I found myself crying for no reason today. Hormones? I guess I should start with how my morning went. First, DH let me sleep in. When I finally woke up he told me to go lay in bed and watch tv. He brought me coffee and a yogurt for breakfast and took Kelly for a walk. It was great, I just lounged for about 2 hours. That never happens.
Next, I went to change the laundry and Kelly was running around. He ran in the bathroom, I heard a clunk and he started crying. He somehow fell down, bit his lip, cut his upper gum with his lower teeth and was bleeding all over. He screamed for a good 15 minutes before finally calming down. We tried to give him some motrin, but he wouldn't take it. He was also super tired because it was nap time. I tried giving him his bottle and putting him down for his nap. His mouth was hurting so bad he couldn't drink from his bottle. This made him start crying again. He cried for about 30 min. while I was trying to get him to fall asleep. Finally I put him in his crib crying. He cried for about 10 more minutes and then went to sleep.

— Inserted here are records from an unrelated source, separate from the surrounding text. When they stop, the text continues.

{"formula": "Pt8MoCrV2", "sg": "Fmmm, no. 69", "xc": "PBEsol", "remark": "not the ground state", "VMoPt4–VCrPt4 mixing energy (Pmmm endmembers as reference) [meV per atom]": -3.028, "VRH Poisson's ratio": 0.286, "polycrystalline P-wave velocity [km s⁻¹]": 5.141, "polycrystalline transverse sound velocity [km s⁻¹]": 2.813, "Debye characteristic temperature from elastic data [K]": 384.8}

Calculated properties

Within MACE-MPA-0 (machine-learned potential), Zr2PbBaO6 (space group Pmm2) is found to have a VRH shear modulus G of 64.75 GPa, a VRH-averaged elastic modulus E of 167.9 GPa, a polycrystalline Poisson's ratio ν (Hill average) of 0.296, a longitudinal wave speed cL in a polycrystal of 5.759 km/s, a shear sound speed (polycrystalline) of 3.099 km/s and a Debye temperature derived from elastic moduli of 414.5 K. Ni4GeSi3 (space group Pm) was studied in PET-OMat-S (machine-learned potential), where its VRH shear modulus G equals 58.69 GPa and its VRH-averaged elastic modulus E equals 156.4 GPa. GaBP2 (space group R3m) was studied in LDA, where its VRH shear modulus G equals 83.54 GPa, its VRH-averaged elastic modulus E equals 202.1 GPa, its stiffness matrix element C11 equals 219.5 GPa, its stiffness matrix element C12 equals 53.83 GPa and its stiffness matrix element C13 equals 52.78 GPa. Within MACE-MPA-0 (machine-learned potential), WTaCAl (space group R3m) is found to have a VRH shear modulus G of 56.19 GPa, a VRH-averaged elastic modulus E of 152.5 GPa, a stiffness matrix element C11 of 297.2 GPa, a stiffness matrix element C12 of 117.5 GPa, a stiffness matrix element C13 of 115.8 GPa and a stiffness matrix element C33 of 304.2 GPa. Within MACE-MPA-0 (machine-learned potential), InC (space group Fm-3m) is found to have a VRH shear modulus G of 37.33 GPa, a VRH-averaged elastic modulus E of 99.60 GPa, a stiffness matrix element C11 of 153.5 GPa, a stiffness matrix element C12 of 73.08 GPa, a stiffness matrix element C44 of 35.53 GPa and a polycrystalline Poisson's ratio ν (Hill average) of 0.334. w-BN (space group P63mc) was studied in GFN1-xTB (tight binding), where its VRH shear modulus G equals 361.2 GPa, its VRH-averaged elastic modulus E equals 827.1 GPa, its stiffness matrix element C11 equals 905.1 GPa, its stiffness matrix element C12 equals 169.1 GPa, its stiffness matrix element C13 equals 76.54 GPa and its stiffness matrix element C33 equals 1041 GPa. As measured, BN (cubic, F-43m) has a shear modulus of 409 GPa (isotropic average). As measured, BN (hexagonal, P63/mmc) has a Young's modulus of 35 GPa (ceramic, hot-pressed, perpendicular to pressing direction). Nb2Zr4CN5 (space group P-3m1) was studied in MACE-MPA-0 (machine-learned potential), where its VRH shear modulus G equals 155.3 GPa, its VRH-averaged elastic modulus E equals 394.9 GPa, its stiffness matrix element C11 equals 508.8 GPa, its stiffness matrix element C12 equals 170.3 GPa, its stiffness matrix element C13 equals 173.5 GPa and its stiffness matrix element C33 equals 541.3 GPa. Ni3Co4Fe (space group P-4m2) was studied in MEAM (force field), where its VRH shear modulus G equals 84.72 GPa, its VRH-averaged elastic modulus E equals 223.1 GPa, its stiffness matrix element C11 equals 280.5 GPa, its stiffness matrix element C12 equals 173.2 GPa, its stiffness matrix element C13 equals 159.3 GPa and its stiffness matrix element C33 equals 279.6 GPa.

We ran HISS on oxygen vacancy in amorphous indium–gallium oxide (In:Ga atomic ratio 1:2) (site-averaged) (remark: a learned potential made the glass; not checked against measurements; only 15 of 32 sites gave a value; in r2SCAN it would probably ionise first at most sites; a larger cell would probably lower r2SCAN's barrier at most sites) and found that its lowest single-hop vacancy migration barrier, charge 0 is 1.91 eV.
According to LDA+SOC, CsInCuSe2 (space group Cmme) has a cell volume per atom of 28.1 Å³ per atom.
At the DFT (r2SCAN) level, Cs4Ca2Cl4IBr3 (space group Amm2) shows a cell volume per atom of 38.8 Å³ per atom.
Calculated properties

| Formula | Symmetry | Functional | Remark | Alloy formation enthalpy from the R-3 parent compounds Cu2HfBr6 and Li2HfBr6 [meV/atom] |
|---|---|---|---|---|
| rhombohedral LiCuHfBr6 | No. 146 | HSE06 | doubtful: it includes the strain energy of another functional's geometry | -2.853 |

Computed values

InCrO3 (R3c, no. 161), +1% biaxial strain in the (11-20) plane by PET-OMat-S (machine-learned potential) → volume 11.7 Å³ per atom
Ga3SbAs2 (I-4m2, no. 119) by PET-OMat-S (machine-learned potential) → volume 25.8 Å³ per atom
CsSb2Se6 (Fd-3m, no. 227), at 3 GPa by PBE → density of states within about 0.4 eV of the Fermi level 0.481 states/eV per atom
Sn2CO2 (I-4m2, no. 119) by PBE+D3(BJ) → density 6.419 g/cm³, mean distance to the nearest neighbour 2.049 Å, lattice constant a 3.508 Å, lattice constant c 11.83 Å, mean distance from the Sn site to its 4 nearest neighbours 2.090 Å
HfZr6TiN8 (P2/m, no. 10), -1.5% uniaxial strain along [010] by SevenNet-l3i5 (machine-learned potential) → energy relative to the unstrained cell 2.515 meV/atom, uniaxial stress, positive in tension -4.539 GPa
InB2N2P (P3m1, no. 156) by rev-vdW-DF2 → formation energy -0.47 eV per atom
GaBP2 (P-4m2, no. 115) by r2SCAN → shear modulus (Hill average) 91.21 GPa, Young's modulus (Hill average) 218.1 GPa, elastic constant C11 247.1 GPa, elastic constant C12 32.51 GPa, elastic constant C13 69.66 GPa
AgAl3 (I4/mmm) by EAM (force field) → volume 16.7 Å³ per atom
YTaO4 (Pmma) by PET-OMAD-S (machine-learned potential) → volume 22.0 Å³ per atom [observed: YTaO4 (P2/c): volume 12.25 Å³/atom (diffraction)]
GdScO3 (P3m1, no. 156) by LAK → theoretical band gap 4.03 eV
CsNaCl2 (Cmcm, no. 63) by PBEsol → formation energy -1.90 eV per atom
chalcopyrite CuGaTe2 (I-42d, no. 122), -1.6% biaxial strain in the (001) plane by PBE → energy relative to the unstrained cell 3.073 meV/atom, mean in-plane stress, positive in tension -1.122 GPa
ZrTiGe2 (R-3m, no. 166), +1.6% uniaxial strain along [0001] by rev-vdW-DF2 → volume 19.1 Å³ per atom
La2RuAlO6 (P4/mmm, no. 123) by PBE (remark: doubtful) → largest spin moment on one atom 0.000 μB
Pt2SeTe3 (C2/m, no. 12) by r2SCAN (remark: doubtful: it includes the strain energy of another functional's geometry) → formation energy -0.42 eV per atom
GaIn4P4As (R3m, no. 160) by SCAN (remark: doubtful: it includes the strain energy of another functional's geometry) → formation energy -0.32 eV per atom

Computed values

* CaZrGeO5 (No. 2): DFT-HSE06 computed energy gap 5.67 eV
* AcGaO3 (R-3c): DFT-r2SCAN computed energy gap 3.85 eV
* BaCaSn (Pnma): DFT-HSE06 computed energy gap 0.63 eV
* CsHPO3F (P-1): DFT-r2SCAN computed energy gap 6.10 eV
* Rb2LiMnH6 (P-3m1): DFT-HSE06 computed energy gap 2.85 eV
* RbTi3Bi5 (No. 191), non-spin-polarized: r2SCAN+rVV10 computed energy gap 0.00 eV
* YSbS4 (No. 2): r2SCAN+rVV10 computed energy gap 1.73 eV
* perovskite sodium antimonate (No. 62): DFT-HSE06 computed energy gap 3.02 eV; vs experimental value: NaSbO3 (ilmenite, R-3): band gap = 3.6 eV
* zircon-type ScVO4 (I41/amd): DFT-r2SCAN computed energy gap 3.02 eV; vs experimental value: optical gap = 3.49 eV (77 K, lowest band of the luminescence excitation spectrum)
* Cd2Sb2O7 (cadmium pyroantimonate) (No. 12): GW (G0W0@r2SCAN) computed energy gap 3.30 eV
* Ca2SBr2 (No. 164): DFT-HSE06 computed energy gap 4.65 eV
* In4SnO7 (Pmn21): DD-r2SCANH with spin-orbit coupling computed energy gap 3.06 eV
* LiMgAs (No. 129): DFT-HSE06 computed energy gap 1.89 eV
* T2-MgAl2C2: r2SCAN+rVV10 computed energy gap 2.10 eV
* beta-magnesium sulfate: DFT-HSE06 computed energy gap 7.93 eV
* SrMg2Bi2 (P-3m1): DFT-HSE06 computed energy gap 1.07 eV
* BaMo2O6(SeO3) (P21): DFT-HSE06 computed energy gap 4.66 eV
* SrZr(PO4)2 (No. 2): DFT-HSE06 computed energy gap 6.10 eV
* Ti3NbC (C2/m): DFT-r2SCAN computed energy gap 0.00 eV
* ZrP2O7 (zirconium pyrophosphate) (No. 58): G0W0 with spin-orbit coupling computed energy gap 7.69 eV
* Sn5S6 (No. 2): DFT-HSE06 computed energy gap 1.11 eV
* (SOF3)(PF6) (No. 62): HSE06+D3 computed energy gap 7.38 eV
* BiGaS3 (No. 11): DD-r2SCANH with spin-orbit coupling computed energy gap 2.08 eV
* Na2Mg(CO3)2 (No. 148): DFT-r2SCAN computed energy gap 5.28 eV
* PbB2Se4 (No. 97): HSE06+D3 computed energy gap 2.58 eV
* Pb9TiO11 (No. 75): r2SCAN+rVV10 computed energy gap 1.98 eV
* Ca2Al2Sn2O9 (Pbcn): DFT-HSE06 computed energy gap 4.90 eV
* Ca2Ta2O7 (Cmcm): TASK computed energy gap 3.99 eV
* Al2CS (R-3m): DFT-HSE06 computed energy gap 3.36 eV
* CuFeO3 (No. 148): HSEsol computed energy gap 1.78 eV
* AlPO4 (P21): DFT-HSE06 computed energy gap 7.44 eV; vs experimental value: AlPO4 (phase not stated): optical gap = 8.1 eV
* Na2H2P2O7·6H2O (No. 15): HSE06+D3 computed energy gap 7.29 eV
Computed values

Al4CoNi2 [R-3m], substitutional Au on the Ni site (Au_Ni), 1 in 8 | vdW-DF-cx (remark: doubtful: it includes the strain energy of another functional's geometry) | ΔE_sub 0.86 eV
Ge9Si6Sn [R3m], neutral vacancy on the Ge sublattice (V_Ge) (site 2 of 9), 48-atom cell | DFT-r2SCAN | calculated energy gap between occupied and unoccupied states 0.000 eV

Simulation summary

prereaction adduct in the vapor-phase silylation Ni(CH2CHCH2)2 + Si2H6 → Ni(CH2CHCH2)(SiH3) + SiH3CH2CHCH2, calculated as a singlet by ωB97X-D3(BJ) => Ni-C distance (bond that the reaction breaks) 2.01 Å, Ni-C Mayer bond order (bond that the reaction breaks) 1.65, Si-Si distance (bond that the reaction breaks) 2.85 Å, Si-Si Mayer bond order (bond that the reaction breaks) 0.24, Ni-Si distance (bond that the reaction forms) 2.23 Å, Ni-Si Mayer bond order (bond that the reaction forms) 0.68
gas-phase formation of Ni(CH2CHCH2)(CH3O) and CH3CHCH2 from Ni(CH2CHCH2)2 and CH3OH by protonolysis by ωB97X-D3(BJ) => Ni-C distance (reacting bond in the first reactant) 1.97 Å, Ni-C Mayer bond order (reacting bond in the first reactant) 1.75, Hirshfeld charge on the Ni in the first reactant 0.10 e, H-O distance (reacting bond in the second reactant) 0.96 Å, H-O Mayer bond order (reacting bond in the second reactant) 0.98
gaseous Ni(CO)2⁺, doublet, cation of: dicarbonylnickel by ωB97X-D3(BJ) => Ni-C distance (center to ligand) 1.942 Å, C-Ni-C angle 180 degrees
gas-phase protolysis Ni(CH2CHCH2)Cp + CH3OH → Ni(CH3O)Cp + CH3CHCH2 by ωB97X-D3(BJ) => Ni-C distance (reacting bond in the first reactant) 1.94 Å, Ni-C Mayer bond order (reacting bond in the first reactant) 1.96, Hirshfeld charge on the Ni in the first reactant 0.10 e, H-O distance (reacting bond in the second reactant) 0.96 Å, H-O Mayer bond order (reacting bond in the second reactant) 0.98
product complex of the gas-phase silylation NiCp2 + SiH4 → Ni(SiH3)Cp + CpH, triplet multiplicity by ωB97X-D3(BJ) => Ni-C distance (bond that the reaction breaks) 2.52 Å, Ni-C Mayer bond order (bond that the reaction breaks) 0.40, H-Si distance (bond that the reaction breaks) 2.74 Å, H-Si Mayer bond order (bond that the reaction breaks) 0.00, Ni-Si distance (bond that the reaction forms) 2.34 Å, Ni-Si Mayer bond order (bond that the reaction forms) 0.89
transition state of the gas-phase protolysis NiCp2 + N2H4 → Ni(NH2NH)Cp + CpH, singlet-state reaction by ωB97X-D3(BJ) => Ni-C distance (breaking bond) 2.17 Å, Ni-C Mayer bond order (breaking bond) 0.88, H-N distance (breaking bond) 1.50 Å, H-N Mayer bond order (breaking bond) 0.24, Ni-N distance (forming bond) 1.86 Å, Ni-N Mayer bond order (forming bond) 0.85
Q: What does r2SCAN meta-GGA give for tetragonal MgTi₃V₂Si₂O₁₆ (P4̄)?
A: The volume is 21.7 Å³ per atom.

Task: estimate the r²SCAN+U (on a learned potential's structures, which DFT didn't relax again where its forces were small, with any size correction from that potential's own relaxations) result for orthorhombic LaFeO₃ (ion: O, by: vacancy, directions: 3).
Answer: migration barrier for O by vacancies in all three directions 0.56 eV

Q: What does r²SCAN+rVV10 give for monoclinic Hg₂Al₄GeSiAs₈ (Pm)?
A: The volume is 23.4 Å³ per atom.

Q: What does r²SCAN+rVV10 give for rhombohedral AlSbO₃ (R3̄)?
A: The shear modulus is 35 GPa and the Young's modulus is 85 GPa.

Task: estimate the HSE06 hybrid DFT result for orthorhombic Cs₄In₃AlSi₂P₈ (P222).
Answer: computed least direct gap 2.15 eV

Q: What does RPBE give for the (010) facet of orthorhombic PdPtIn₂ (Cmcm) (slab: large)?
A: The adsorption energy of H by RPBE is 0.04 eV, the adsorption energy of S by RPBE is -0.31 eV and the adsorption energy of H less that of S by RPBE is 0.35 eV.

Task: estimate the r2SCAN meta-GGA result for YNi3 (P-4m2).
Answer: bulk modulus 138 GPa

Q: What does HSE06 hybrid DFT give for orthorhombic ordered Sn₀.₁₂₅Si₀.₈₇₅ (Cmcm)?
A: The computed band gap is 0.00 eV.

At the r2SCAN level, Hf2Pt2InSb (I-42d) shows a calculated least direct gap with spin-orbit coupling of 0.92 eV. At the r²SCAN+rVV10 level, Br2 Na5 S4 Sb1 (Amm2) shows a calculated least direct gap with spin-orbit coupling of 2.73 eV.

We cleaned up and house and I showered. I was kinda tired and achy so I was laying on the bed. DH came in and was talking with me and I told him I felt like crying. No reason. I still don't know why. I had a good cry and then I was done. It is the weirdest thing, because I rarely cry. It's not that this is a bad thing, it just came from nowhere. I'm thinking crazy hormones.
Sorry for the novel.
Happy 4th of July!
DH was using a hot glue gun the other night and was talking about how much he used it as a kid. I realized I never used one before (I was pretty sheltered against anything dangerous) and I started bawling. I hate these hormones.
It's probably the hormones. I am a crier by nature, but it's been so much worse since I've been pg. I cry over literally everything, lol.
Lenora & Chris 01.16.10
DS Brandon 05.13.07
DS CJ 10.06.11
*Co-moderator of January-June '07 and September '11*
Well, I had another good cry last night. I was putting Kelly to bed and realizing that my days of letting him fall asleep on me are numbered. I realized that pretty soon, he won't be my baby. It was also a happy, exciting cry that pretty soon, we will have another baby to dote on.